Things to do —
- a) Answer these questions from the Kevin Smith interview piece.
(i) According to the synopsis, which character must reunite the broken band of heroes?
(ii) Which actor does Smith say signed on right away?
(iii) In one word, what does Smith say the job was?
- b) Decide whether each statement agrees with the Kevin Smith interview piece. Answer yes or no, and quote the words that decide it.
(i) After the battle between He-Man and Skeletor, the Guardians of Grayskull are scattered.
(ii) Smith says viewers must know the world well before coming into the show.
(iii) Smith says the cast's credibility raised the show's profile.

Selected text —
+++

Kevin Smith is a notorious fanboy. As proud as we are to call ourselves fangirls around here, we have nothing but respect for that. And it’s truly an amazing experience to get a chance to talk to someone who embodies the way we consume entertainment, the way we want to live it.
In the leadup to Masters of the Universe: Revelation, whose synopsis reads: “The war for Eternia culminates in “Masters of the Universe: Revelation,” an innovative and action-packed animated series that picks up where the iconic characters left off decades ago. After a cataclysmic battle between He-Man and Skeletor, Eternia is fractured and the Guardians of Grayskull are scattered. And after decades of secrets tore them apart, it’s up to Teela to reunite the broken band of heroes, and solve the mystery of the missing Sword of Power in a race against time to restore Eternia and prevent the end of the universe,” we had a chance to participate in a roundtable with the man behind this new version of a classic we all grew up with, and we have just one thing to say about Kevin Smith.
No, actually, we have a bunch, but this is still the most important one: He really, really loves what he does.
You might think, oh, I already knew that. And perhaps superficially, you did. But as someone who’s interviewed a lot of people, there’s just something about the way Kevin Smith approached a project he molded, that still never lost the edge of “I’m a fan of this” that we rarely get to see. And that’s not just refreshing, it’s inspiring.
But onto Masters of the Universe: Revelation. Smith was clear that his entire job with this new adaptation was exactly what we thought it was: “The job was nostalgia, the job was like (if) you are making a show that is fanservice for anyone who grew up watching that cartoon.”
“We wanted something for the kids who grew up watching that incarnation and we wanted to deliver that incarnation to them. Do a spiritual sequel,” if you will. And the intention is clear in every second of the show. Just as it’s clear that the people involved in it, beyond Kevin, are also fans.
“Lena Headay watched this as a child,” Smith shared with us. “Mark (Hamill) signed on right away.” And, for the biggest name (sorry Mr. Wood), Smith shared that they sort of threw the idea around, almost like a dream. “What if Sarah Michelle Gellar signed on?” And they thought “dream on,” except this dream came true.
“We got very fortunate,” Smith recognizes. “We got this incredible cast,” of very well-known figures, and “having those actors lend us their credibility really raised our profile.” The show is great, but often animated properties get lost in the sea of so much content, and the names attached make that harder. But that also means the show is coming with many more expectations, particularly for that generation that grew up with it.
Which doesn’t mean that you can’t come into this show if you haven’t consumed every second of Masters of the Universe, or that you need a full re-watch before watching. “I feel you can kind of come into it, if you don’t know the world that well,” Smith mused. “We felt like… go for the base, the kids who grew up watching the show who are now adults and figuring they would probably bring their kids with them.”

+++

Records shown —
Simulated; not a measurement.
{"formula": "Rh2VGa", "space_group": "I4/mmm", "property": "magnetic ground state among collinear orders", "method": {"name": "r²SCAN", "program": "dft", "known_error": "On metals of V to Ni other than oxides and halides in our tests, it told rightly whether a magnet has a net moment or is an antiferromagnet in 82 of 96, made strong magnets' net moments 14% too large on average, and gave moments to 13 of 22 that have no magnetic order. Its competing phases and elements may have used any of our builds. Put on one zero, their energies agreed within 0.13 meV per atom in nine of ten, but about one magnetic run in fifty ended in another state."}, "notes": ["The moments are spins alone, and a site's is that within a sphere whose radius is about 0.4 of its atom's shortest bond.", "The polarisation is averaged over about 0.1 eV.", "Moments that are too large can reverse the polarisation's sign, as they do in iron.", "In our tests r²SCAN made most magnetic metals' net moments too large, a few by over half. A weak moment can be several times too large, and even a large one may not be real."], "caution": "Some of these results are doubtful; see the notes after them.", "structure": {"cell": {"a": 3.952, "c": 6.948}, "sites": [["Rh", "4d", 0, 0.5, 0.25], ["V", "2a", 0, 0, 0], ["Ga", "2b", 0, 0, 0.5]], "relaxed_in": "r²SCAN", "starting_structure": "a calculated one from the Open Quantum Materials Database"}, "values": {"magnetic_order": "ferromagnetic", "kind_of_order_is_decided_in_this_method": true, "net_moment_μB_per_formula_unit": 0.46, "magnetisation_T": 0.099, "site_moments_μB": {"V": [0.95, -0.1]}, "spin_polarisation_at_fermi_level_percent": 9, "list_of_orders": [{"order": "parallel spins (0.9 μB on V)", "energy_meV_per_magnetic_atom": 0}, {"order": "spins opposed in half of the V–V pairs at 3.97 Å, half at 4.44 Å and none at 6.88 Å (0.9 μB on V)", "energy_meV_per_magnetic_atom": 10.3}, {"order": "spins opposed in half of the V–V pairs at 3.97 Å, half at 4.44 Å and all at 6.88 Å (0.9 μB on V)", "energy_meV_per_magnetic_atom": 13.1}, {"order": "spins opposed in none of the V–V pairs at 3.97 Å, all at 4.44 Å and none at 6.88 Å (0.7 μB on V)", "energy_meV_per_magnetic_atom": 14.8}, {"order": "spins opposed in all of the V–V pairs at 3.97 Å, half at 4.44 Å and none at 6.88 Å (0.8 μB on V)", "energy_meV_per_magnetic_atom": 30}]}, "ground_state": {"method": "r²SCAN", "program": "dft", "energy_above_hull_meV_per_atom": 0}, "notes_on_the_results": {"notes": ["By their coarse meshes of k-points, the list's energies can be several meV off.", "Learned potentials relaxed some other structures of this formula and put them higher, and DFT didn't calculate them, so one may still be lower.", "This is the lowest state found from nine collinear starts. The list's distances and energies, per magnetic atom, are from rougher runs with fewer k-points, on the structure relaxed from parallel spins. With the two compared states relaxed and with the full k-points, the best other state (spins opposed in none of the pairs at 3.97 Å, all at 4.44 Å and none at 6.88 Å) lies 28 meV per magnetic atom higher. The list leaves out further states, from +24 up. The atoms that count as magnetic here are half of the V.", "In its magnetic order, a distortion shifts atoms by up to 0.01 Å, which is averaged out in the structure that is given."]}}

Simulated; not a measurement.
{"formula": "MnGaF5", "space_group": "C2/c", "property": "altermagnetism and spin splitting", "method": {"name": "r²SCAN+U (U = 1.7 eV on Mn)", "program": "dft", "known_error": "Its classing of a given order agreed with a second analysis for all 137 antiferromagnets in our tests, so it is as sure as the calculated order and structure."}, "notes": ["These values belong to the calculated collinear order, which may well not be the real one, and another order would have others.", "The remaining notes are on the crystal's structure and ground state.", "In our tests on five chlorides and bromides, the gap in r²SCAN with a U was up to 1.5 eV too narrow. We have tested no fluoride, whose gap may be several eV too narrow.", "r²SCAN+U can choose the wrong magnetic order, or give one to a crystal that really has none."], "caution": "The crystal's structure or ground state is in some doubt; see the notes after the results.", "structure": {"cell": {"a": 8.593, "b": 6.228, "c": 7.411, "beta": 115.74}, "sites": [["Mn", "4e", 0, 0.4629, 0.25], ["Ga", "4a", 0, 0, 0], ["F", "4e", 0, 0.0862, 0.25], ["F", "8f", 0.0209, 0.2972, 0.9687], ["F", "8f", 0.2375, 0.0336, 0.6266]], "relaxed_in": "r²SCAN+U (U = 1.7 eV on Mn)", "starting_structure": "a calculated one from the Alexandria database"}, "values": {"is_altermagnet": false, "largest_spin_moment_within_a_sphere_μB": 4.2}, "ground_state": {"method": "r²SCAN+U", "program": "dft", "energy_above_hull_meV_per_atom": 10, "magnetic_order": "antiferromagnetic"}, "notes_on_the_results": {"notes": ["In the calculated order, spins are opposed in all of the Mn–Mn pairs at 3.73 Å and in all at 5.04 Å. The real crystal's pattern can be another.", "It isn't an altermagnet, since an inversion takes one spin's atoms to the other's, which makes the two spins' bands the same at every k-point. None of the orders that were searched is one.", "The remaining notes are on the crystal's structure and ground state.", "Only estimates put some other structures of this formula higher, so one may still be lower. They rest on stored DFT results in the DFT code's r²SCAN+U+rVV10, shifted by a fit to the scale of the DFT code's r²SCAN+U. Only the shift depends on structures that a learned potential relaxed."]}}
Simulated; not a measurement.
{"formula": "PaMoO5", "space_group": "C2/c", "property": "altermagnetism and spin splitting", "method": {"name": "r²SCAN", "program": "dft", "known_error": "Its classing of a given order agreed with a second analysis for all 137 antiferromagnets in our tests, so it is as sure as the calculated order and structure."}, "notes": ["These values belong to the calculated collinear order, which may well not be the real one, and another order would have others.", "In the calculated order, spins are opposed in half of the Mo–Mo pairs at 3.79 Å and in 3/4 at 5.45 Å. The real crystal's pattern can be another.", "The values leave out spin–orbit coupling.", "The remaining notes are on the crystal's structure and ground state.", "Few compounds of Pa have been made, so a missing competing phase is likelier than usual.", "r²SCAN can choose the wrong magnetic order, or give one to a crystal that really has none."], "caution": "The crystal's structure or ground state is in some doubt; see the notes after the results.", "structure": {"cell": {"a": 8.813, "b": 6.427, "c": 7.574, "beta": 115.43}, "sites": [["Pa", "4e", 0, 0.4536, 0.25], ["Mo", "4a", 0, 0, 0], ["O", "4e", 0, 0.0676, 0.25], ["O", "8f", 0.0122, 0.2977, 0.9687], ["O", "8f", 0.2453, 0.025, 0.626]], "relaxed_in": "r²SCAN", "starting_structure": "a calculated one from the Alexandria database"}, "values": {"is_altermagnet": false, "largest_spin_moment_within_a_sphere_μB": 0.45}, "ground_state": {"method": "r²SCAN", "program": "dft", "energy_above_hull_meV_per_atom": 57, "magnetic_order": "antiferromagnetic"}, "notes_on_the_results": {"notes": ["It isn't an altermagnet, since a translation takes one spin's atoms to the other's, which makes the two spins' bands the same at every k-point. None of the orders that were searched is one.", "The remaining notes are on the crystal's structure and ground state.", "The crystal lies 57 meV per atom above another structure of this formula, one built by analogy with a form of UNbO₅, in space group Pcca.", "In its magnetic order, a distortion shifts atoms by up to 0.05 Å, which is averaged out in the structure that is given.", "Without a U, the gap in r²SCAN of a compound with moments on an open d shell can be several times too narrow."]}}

+++

Expected outputs —
- a)
(i) Teela
(ii) Mark Hamill
(iii) Nostalgia

- b)
(i) Yes: "Eternia is fractured and the Guardians of Grayskull are scattered"
(ii) No: "I feel you can kind of come into it, if you don’t know the world that well"
(iii) Yes: "having those actors lend us their credibility really raised our profile"